American Express (AXP) revealed stronger-than-expected second-quarter earnings late Wednesday as cardmember spending improved and cost-cutting initiatives began to pay off.

The New York-based financial services company, which said earlier Wednesday it is working with European regulators as they ready to introduce new caps on swipe fees, reported net income of $1.4 billion, or $1.27 a share, up about 5% from $1.34 billion, or $1.15, a year ago.

Analysts in a Thomson Reuters poll had been calling for earnings per share of $1.22.

Revenue for the three-month period grew 4% to $8.24 billion, marginally below the Street’s view of $8.28 billion. The gain was a reflection of a 7% increase in cardmember spending and growth in loan portfolio that helped to generate higher net interest income.

However, AmEx said its return on average equity was 23.6%, down from 26.6% a year ago, and its loan loss provision, or the expense it set aside to allow for bad loans, increased by 29% to $593 million.

“We generated record bottom line results this quarter despite an uneven global economy," AmEx CEO Ken Chenault said in a statement. "We continued to build our cardmember loan portfolio while maintaining credit indicators at historically strong levels.”

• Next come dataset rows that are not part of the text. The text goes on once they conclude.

DFT results

Compound  Symmetry  Case  Method  Remark  Result
gas-phase ion-pair formation e⁻ + AsCl2(NEt2) → AsCl(NEt2)⁺ + Cl⁻ + e⁻  -  -  r²SCAN-D4//ωB97X-D3(BJ)  not checked against measurements  thermochemical threshold energy at 0 K 6.33 eV
Cu  Fm-3m  solute Mn on the (100) surface, unreconstructed, with the step along [011], on the vicinal (9 -1 1) surface with terraces 11.4 Å wide, one Mn per 7.6 Å of step, with Mn attached to the step as an adatom  DFT (PBEsol)  -  height above the unrelaxed step edge -0.02 Å; offset from the unrelaxed step edge towards the lower terrace 2.47 Å; shortest Mn-Cu distance 2.47 Å
H interstitial in amorphous In-Zn-O (In:Zn = 1:2)  -  -  r2SCAN meta-GGA  a learned potential made the glass; not checked against measurements; the RPA puts such levels lower in energy; some of its traps are shallow in r2SCAN, and may ionise in a larger cell  standard deviation over samples of the transition level (+1/-1, between each charge's most stable site) 0.09 eV
rutile TiO2 with 2 Al for Ti and 1 O vacancy in 16 formula units  -  lowest arrangement found, (100) film clamped to the lattice of RuO2, space group P1, the ideal rutile cell's axes  DFT-LDA  not checked against measurements; the rutile cell can't hold a distortion that may lower it; the cell is polar, so this may be a frozen ferroelectric's response; undoped rutile TiO2 comes out much too soft; includes local shifts around the defects  ionic polarization from formal charges 21.1 μC/cm²
amorphous InGaZnO4  -  Ga atom (bonded to 4 O; 2.67 Å from the defect) at an O vacancy holding one H (charge -1; as H on metal; the missing O was bonded to 1 In, 1 Ga and 1 Zn; nearest metals In at 1.9 Å, Ga at 2.1 Å, Zn at 2.1 Å, Ga at 2.8 Å and Ga at 3.2 Å)  r2SCAN meta-GGA  not checked against measurements; a learned potential made the glass; it may ionize in a larger cell; metals trap two of the electrons, and in HSE06 such forms are almost never as stable as charge +1; without the cell's charged background, about 0.2 eV higher per unit of positive charge; with the core hole its sign may differ  initial-state Ga 1s binding-energy shift (relative to its element's mean in the defect-free film) -0.22 eV; initial-state Ga 1s binding-energy shift (relative to the same atom without the defect) -0.27 eV
Ni13In9  C2/m  r2SCAN-optimized geometry with lattice parameters b < c < a  r2SCAN meta-GGA  -  product ρλ of resistivity and mean free path (constant mean free path, from the conductivity's mean over directions) 17.1 ×10⁻¹⁶ Ω m²
thermal ALD of Ir on Ir(111) from IrCl3, then Si2H6  -  doses: 10 Pa for 2 s then 100 Pa for 10 s, with 5 s purges  a mean-field microkinetic model on r²SCAN+rVV10//rev-vdW-DF2 (worse than guessing on published processes)  this model missed its lab check; some by-products' volatility is assumed; unlimited, CVD-like growth from an endless supply of gas  net Ir growth per cycle (400 °C) 110 atoms/nm²
the reaction Ru(Cp)* + H* → Ru* + CpH* on Ru(10-11)  -  -  rev-vdW-DF2  this method missed its lab check; the path may rise further; only an estimate, as no saddle converged  activation barrier from the separately adsorbed reactants 2.26 eV
first transition state in the aqueous cleavage of the Si-C bond of Si(OH)F2-CH2SiH3 (a cluster model of SiC or SiCO) by acid hydrolysis with H3O⁺  -  3 further explicit waters, etchant at 1 mol/L, associative path; at this point: Si-O forms  ωB97M-V/SMD//B3LYP-D4  -  Si-C Wiberg bond order (bond to the leaving group) 0.81; intrinsic atomic orbital charge on the central Si 1.92 e; intrinsic atomic orbital charge on the leaving C -1.14 e; Si-O Wiberg bond order (forming bond) 0.20
SiCl2N(CH3)2* → N(CH3)2* + SiCl2* on Ni/Si-terminated NiSi(111)  -  -  harmonic transition-state theory on optB88-vdW//rev-vdW-DF2  the same calculation in rev-vdW-DF2 missed its lab check on barriers  log10 of the forward rate constant in s⁻¹ (200 °C) 6.4; log10 of the forward rate constant in s⁻¹ (300 °C) 7.7; log10 of the forward rate constant in s⁻¹ (400 °C) 8.6; log10 of the backward rate constant in s⁻¹ (300 °C, per site at unit coverages) 5.8
clean Si(001)-2×1  -  reaction NH3(g) → NH2* + H* (dissociative adsorption; NH2 goes to the Si atom and H to the Ge atom) at the two atoms of one dimer (bare Si and bare Ge), 2.36 nm² cell  transition-state theory on rev-vdW-DF2//r²SCAN+rVV10  r2SCAN+rVV10 missed its lab check on barriers  log10 of the rate constant of crossing the barrier in s⁻¹ (from the adsorbed state, 800 °C) 8.0; log10 of the rate constant of crossing the barrier in s⁻¹ (from the adsorbed state, 1000 °C) 8.8
HfSiO4  I41/amd  point defect Vac_Si, spin-polarized, total moment 3 μB at charge state +1 and 2 μB at charge state 0  DD-r²SCAN  the same atoms are lower as another defect; the spin is unsure; a real capture probably passes through an excited state; such barriers missed their lab check, and real ones can be far lower  Marcus capture barrier (hole capture at charge 0) 0.12 eV
amorphous In-Ga-Zn oxide (In:Ga:Zn = 4:2:3)  -  Ga atom (bonded to 5 O at 1.86 to 2.13 Å), defect-free, quenched sample 6  LAK on r²SCAN geometries  such values missed their lab check; a learned potential made the glass  quadrupole coupling C_Q of ⁷¹Ga -18.7 MHz
a regular O atom near the interface of amorphous Al2O3 on amorphous InGaZn4O7  -  2.1 Å into the amorphous Al2O3 from interface 2, total charge +1, reaction: O-H → H on another O, sought towards the channel's middle  HSE06 + transition-state theory with a kT/h prefactor  one path at one site in one model; the products have a lower arrangement; not checked against measurements  log10 of the zero-point-corrected reverse rate per second (at 125 °C) 5.2; log10 of the zero-point-corrected reverse rate per second (at 400 °C) 8.6
β-ZrF4(100) surface  -  reaction Zr(acac)3* + F* + Hacac(g) → Zr(acac)4* + HF(g) at a top Zr atom (originally bonded to 6 F), A = 1.54 nm² per surface cell  HSE06-D3(BJ)//r²SCAN+rVV10  not checked against measurements; a state may be metastable; crowded by its periodic images  reaction energy of the ligand's uptake 0.85 eV
amorphous indium gallium zinc oxide with an atomic ratio of In:Ga:Zn = 2:2:1  -  O atom (bonded to 3 In and 1 Zn; 3.79 Å from the defect) at interstitial H (charge -1; as a hydroxyl; nearest metals In at 2.6 Å, Ga at 2.7 Å, In at 2.8 Å, In at 2.9 Å and In at 2.9 Å)  HSE06 on r²SCAN geometries  such values missed their lab check; a learned potential made the glass; the structure isn't a minimum in HSE06; metals trap two of the electrons, and in HSE06 such forms are almost never as stable as charge +1; includes a lasting rearrangement of the glass  quadrupole coupling C_Q of ¹⁷O 2.40 MHz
With CCSD(T)//ωB97X-D3(BJ), we obtain for the gas-phase dissociative ionization e⁻ + 1-C4H8 → CH2CHCH2CH2 + H⁺ + 2 e⁻ (parent molecule: 1-butene) a minimum energy thermochemically required for the reaction at 0 K of 17.89 eV.

Calculations on the gas-phase silylation TS for TiF₄ + SiHCl₃ → Ti(SiCl₃)F₃ + HF (singlet path) with ωB97X-D3(BJ) yield a breaking Ti–F bond length of 2.03 Å, a Mayer bond index of the breaking Ti···F bond of 0.45, a breaking H–Si bond length of 1.88 Å, a Mayer bond index of the breaking H···Si bond of 0.25, a forming Ti–Si bond length of 2.77 Å and a Mayer bond order (MBO) of the Ti–Si bond being formed of 0.64.

Calculations on BCl₃ on the bare tantalum (110) surface (coverage 0.81 per nm², intact) with r2SCAN+rVV10 (remark: at best metastable, as a reacted form is lower in r2SCAN+rVV10) yield a shortest interfacial B-Ta bond, adsorbate B to substrate Ta of 2.43 Å, a shortest interfacial Cl-Ta bond, adsorbate Cl to substrate Ta of 2.53 Å and a largest B-Cl bond length change upon adsorption of 0.161 Å.

Calculations on the reaction B-O + H2O → B-OH + H-O of one molecule with one B-O bond in B-doped silica glass with B/Si = 4/15 (simulated as Si₃₀B₈O₇₂) (at one 1.36 Å bond picked as typical, with the attacked B bonded to 3 O, and the leaving O to 1 B and 1 Si at an angle of 150° to the bond) with transition-state theory on r2SCAN+rVV10 (remark: not checked against measurements; the glass is a bond-switching model; no tunnelling or back reaction) yield a log₁₀ A (pre-exponential factor A in s⁻¹, with zero-point correction, 900 °C) of 13.4.

Calculations on gaseous ScH2(NH2) (name: amidodihydridoscandium) with B2GP-PLYP-D3(BJ)//ωB97X-D3(BJ) (remark: not checked against measurements) yield a vertical IE of 9.47 eV, an IE_ad (rearranged cation structure) of 6.96 eV, a vertical EA of 0.21 eV, an adiabatic electron affinity (EA_a) of 0.48 eV and a VDE (anion) of 0.64 eV.

With RPBE + harmonic transition-state theory on rescaled r2SCAN geometries and vibrations, we obtain for Cᵢ migration in hexagonal ruthenium (space group P6₃/mmc) (in the fastest direction, along [001]) (remark: the same calculation in r2SCAN missed its lab check on diffusivities) a log10 of the diffusion coefficient in m²/s at 100 °C of -25.4, a log10 of the diffusion coefficient in m²/s at 400 °C of -16.8, a log10 of the diffusion coefficient in m²/s at 800 °C of -12.8, an effective activation energy of diffusivity, −k_B d(ln D)/d(1/T), at 400 °C of 1.43 eV and a log₁₀ of the diffusivity prefactor in m²/s at 400 °C of -6.1.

The company, he said, is “on track” with its restructuring, which was announced earlier this year and included axing 5,400 jobs. The benefits, he added, have so far helped the company contain expenses, in turn giving it the financial flexibility to invest into newer markets.

Shares of the blue-chip card operator spilled narrowly into the red after hours, trading around $76.38 after closing down 1.9% to $76.80 in regular trade.

The company’s shares took a hit earlier on Wednesday when reports emerged that regulators in Europe are considering adding swipe fees.